The impact is a dramatic decrease in the “mean time to discovery” of businesses trying to track down how and where systems failures are occurring. That process typically takes engineers operating manually hours or days to complete. Modak says Last9’s approach can reduce that time to minutes.

The business launched in 2020, with Modak and Verma inspired by their experience at a previous start-up they eventually sold. “We scaled the business pretty rapidly but we kept running into the same problem,” Modak recalls. “Each time a software difficulty slowed us down, we thought about how there had to be a better way to resolve the issue.”

Eventually, the founders began developing Last9 as that “better way”. They spent the first year-and-a-half honing the product, but over the past six months, the focus has expanded to customer acquisition and commercial development. One early customer is Disney+ Hotstar, an entertainment company with rights to stream the cricket’s Indian Premier League; it has 30 million customers watching the stream at any given moment, underlining just what is at stake if an outage occurs.

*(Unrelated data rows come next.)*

| formula | space group | functional | result |
|---|---|---|---|
| monoclinic Sr$_{2}$MnO$_{6}$H$_{6}$ | No. 14 | r2SCAN+U | rms displacement at 298 K (Sr, a) 0.102 Å; rms displacement at 298 K (Sr, b) 0.092 Å; rms displacement at 298 K (Sr, c) 0.105 Å; rms displacement at 298 K (Mn, a) 0.101 Å; rms displacement at 298 K (Mn, b) 0.094 Å; rms displacement at 298 K (Mn, c) 0.096 Å |
| trigonal VCaSrF$_{6}$ | No. 163 | r2SCAN+U | rms displacement at 298 K (Sr, c) 0.091 Å; rms displacement at 298 K (Sr, perpendicular to c) 0.107 Å; rms displacement at 298 K (Ca, c) 0.134 Å; rms displacement at 298 K (Ca, perpendicular to c) 0.096 Å; rms displacement at 298 K (V, c) 0.111 Å; rms displacement at 298 K (V, perpendicular to c) 0.088 Å |
| trigonal AgAsTeO$_{6}$ | No. 163 | r2SCAN | rms displacement at 298 K (Ag, c) 0.102 Å; rms displacement at 298 K (Ag, perpendicular to c) 0.134 Å; rms displacement at 298 K (As, c) 0.095 Å; rms displacement at 298 K (As, perpendicular to c) 0.068 Å; rms displacement at 298 K (Te, c) 0.096 Å; rms displacement at 298 K (Te, perpendicular to c) 0.066 Å |
| monoclinic GaAuSe$_{2}$ | No. 9 | r2SCAN+rVV10 | rms displacement at 298 K (Au, a) 0.133 Å; rms displacement at 298 K (Au, b) 0.129 Å; rms displacement at 298 K (Au, c) 0.172 Å; rms displacement at 298 K (Ga, a) 0.106 Å; rms displacement at 298 K (Ga, b) 0.115 Å; rms displacement at 298 K (Ga, c) 0.116 Å |
| NiP2O6 | C2/c | r2SCAN+U | rms displacement at 298 K (Ni, a) 0.067 Å; rms displacement at 298 K (Ni, b) 0.072 Å; rms displacement at 298 K (Ni, c) 0.071 Å; rms displacement at 298 K (P, a) 0.064 Å; rms displacement at 298 K (P, b) 0.071 Å; rms displacement at 298 K (P, c) 0.060 Å |
| monoclinic NbLi$_{2}$O$_{3}$ | No. 12 | r2SCAN | rms displacement at 298 K (O, a) 0.079 Å; rms displacement at 298 K (O, b) 0.077 Å; rms displacement at 298 K (O, c) 0.079 Å |
| Y(SeO4)F | C2/m | r2SCAN | rms displacement at 298 K (Y, a) 0.078 Å; rms displacement at 298 K (Y, b) 0.094 Å; rms displacement at 298 K (Y, c) 0.080 Å; rms displacement at 298 K (Se, a) 0.076 Å; rms displacement at 298 K (Se, b) 0.100 Å; rms displacement at 298 K (Se, c) 0.069 Å |
| rhombohedral MgCa$_{4}$Se$_{5}$ | No. 166 | r2SCAN+rVV10 | rms displacement at 298 K (Ca, c) 0.094 Å; rms displacement at 298 K (Ca, perpendicular to c) 0.092 Å; rms displacement at 298 K (Mg, c) 0.109 Å; rms displacement at 298 K (Mg, perpendicular to c) 0.115 Å; rms displacement at 298 K (Se, c) 0.088 Å; rms displacement at 298 K (Se, perpendicular to c) 0.089 Å |
| MgMn2V2O8 | Amm2 | r2SCAN+U | rms displacement at 298 K (Mg, a) 0.084 Å; rms displacement at 298 K (Mg, b) 0.143 Å; rms displacement at 298 K (Mg, c) 0.083 Å; rms displacement at 298 K (Mn, a) 0.082 Å; rms displacement at 298 K (Mn, b) 0.093 Å; rms displacement at 298 K (Mn, c) 0.085 Å |
| FeGaRuO6 | P-31c | r2SCAN+U | rms displacement at 298 K (O, c) 0.074 Å; rms displacement at 298 K (O, perpendicular to c) 0.071 Å |
| Mn2VS6 | C2/m | r2SCAN+rVV10 | rms displacement at 298 K (Mn, a) 0.097 Å; rms displacement at 298 K (Mn, b) 0.074 Å; rms displacement at 298 K (Mn, c) 0.092 Å; rms displacement at 298 K (V, a) 0.112 Å; rms displacement at 298 K (V, b) 0.099 Å; rms displacement at 298 K (V, c) 0.131 Å |
| orthorhombic SnScCuS$_{4}$ | No. 74 | r2SCAN | rms displacement at 298 K (Cu, a) 0.130 Å; rms displacement at 298 K (Cu, b) 0.104 Å; rms displacement at 298 K (Cu, c) 0.113 Å; rms displacement at 298 K (Sc, a) 0.090 Å; rms displacement at 298 K (Sc, b) 0.098 Å; rms displacement at 298 K (Sc, c) 0.100 Å |
| monoclinic Cs$_{2}$GeS$_{4}$ | No. 12 | r2SCAN+rVV10 | rms displacement at 298 K (Cs, a) 0.156 Å; rms displacement at 298 K (Cs, b) 0.167 Å; rms displacement at 298 K (Cs, c) 0.150 Å; rms displacement at 298 K (Ge, a) 0.122 Å; rms displacement at 298 K (Ge, b) 0.138 Å; rms displacement at 298 K (Ge, c) 0.125 Å |
| orthorhombic AlBa$_{3}$P$_{3}$ | No. 64 | r2SCAN+rVV10 | rms displacement at 298 K (Ba, a) 0.115 Å; rms displacement at 298 K (Ba, b) 0.116 Å; rms displacement at 298 K (Ba, c) 0.109 Å; rms displacement at 298 K (Al, a) 0.099 Å; rms displacement at 298 K (Al, b) 0.098 Å; rms displacement at 298 K (Al, c) 0.101 Å |
| Ba5SeS4 | Immm | r2SCAN+rVV10 | rms displacement at 298 K (Ba, a) 0.098 Å; rms displacement at 298 K (Ba, b) 0.100 Å; rms displacement at 298 K (Ba, c) 0.099 Å; rms displacement at 298 K (Se, a) 0.104 Å; rms displacement at 298 K (Se, b) 0.099 Å; rms displacement at 298 K (Se, c) 0.103 Å |
| orthorhombic TlMoO$_{6}$P | No. 70 | r2SCAN | rms displacement at 298 K (P, a) 0.081 Å; rms displacement at 298 K (P, b) 0.090 Å; rms displacement at 298 K (P, c) 0.078 Å; rms displacement at 298 K (O, a) 0.131 Å; rms displacement at 298 K (O, b) 0.127 Å; rms displacement at 298 K (O, c) 0.121 Å |
| hexagonal LaSiO$_{3}$F | No. 190 | r2SCAN | rms displacement at 298 K (La, c) 0.084 Å; rms displacement at 298 K (La, perpendicular to c) 0.074 Å; rms displacement at 298 K (Si, c) 0.064 Å; rms displacement at 298 K (Si, perpendicular to c) 0.070 Å; rms displacement at 298 K (O, c) 0.094 Å; rms displacement at 298 K (O, perpendicular to c) 0.095 Å |
| Pt2Al3 | P-3m1 | r2SCAN | rms displacement at 298 K (Pt, c) 0.060 Å; rms displacement at 298 K (Pt, perpendicular to c) 0.064 Å; rms displacement at 298 K (Al, c) 0.079 Å; rms displacement at 298 K (Al, perpendicular to c) 0.075 Å |
| rhombohedral RuBa$_{3}$NaO$_{6}$ | No. 167 | r2SCAN | rms displacement at 298 K (O, c) 0.086 Å; rms displacement at 298 K (O, perpendicular to c) 0.090 Å |
| triclinic barium hexatitanate | No. 2 | r2SCAN | rms displacement at 298 K (O, a) 0.076 Å; rms displacement at 298 K (O, b) 0.076 Å; rms displacement at 298 K (O, c) 0.078 Å |
| Ca2InNbO6 | P21/c | r2SCAN | rms displacement at 298 K (Nb, a) 0.059 Å; rms displacement at 298 K (Nb, b) 0.057 Å; rms displacement at 298 K (Nb, c) 0.058 Å; rms displacement at 298 K (O, a) 0.083 Å; rms displacement at 298 K (O, b) 0.083 Å; rms displacement at 298 K (O, c) 0.086 Å |
| tetragonal SnGa$_{4}$Sb$_{2}$Se | No. 121 | r2SCAN+rVV10 | rms displacement at 298 K (Se, c) 0.097 Å; rms displacement at 298 K (Se, perpendicular to c) 0.100 Å |
| monoclinic RuLuCa$_{2}$O$_{6}$ | No. 14 | r2SCAN | rms displacement at 298 K (Ru, a) 0.053 Å; rms displacement at 298 K (Ru, b) 0.051 Å; rms displacement at 298 K (Ru, c) 0.053 Å; rms displacement at 298 K (O, a) 0.082 Å; rms displacement at 298 K (O, b) 0.081 Å; rms displacement at 298 K (O, c) 0.084 Å |
| Ba6Ca2RuIr3O18 | Cm | r2SCAN | rms displacement at 298 K (O, a) 0.108 Å; rms displacement at 298 K (O, b) 0.109 Å; rms displacement at 298 K (O, c) 0.108 Å |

Product development is continuing. Last9 is particularly interested in change intelligence – tools that allow businesses to see in advance what impacts there might be from adding a particular microservice to the infrastructure. “Once you can start to predict the precise problems that new connections and interactions might cause, you have an opportunity to be proactive rather than reactive about reliability,” Modak explains. Think of that as preventing the fire breaking out in the first place.

Equally, Last9’s founders are now focused on scaling up the business from a commercial perspective, with plans to invest in their go-to-market capabilities. The California-based company sees North America as its largest target market, at least initially, but the solution is geographically agnostic.

Today’s fund raising should help with both product development and commercial roll-out, providing the business with significant additional financial firepower. The Series A round is led by Sequoia Capital India, with participation from co-investor Better Capital and a number of angel investors. The $11 million of new capital follows the $2 million that Last9 raised from Sequoia Capital India’s Surge program in April 2020.

“Building software systems that are reliable and can handle the velocity of code change is the need of the hour, but the way reliability is handled today is broken,” says Modak. “As the world is moving towards a microservices-led architecture, we believe it’s high time engineering teams start observing services and not servers.”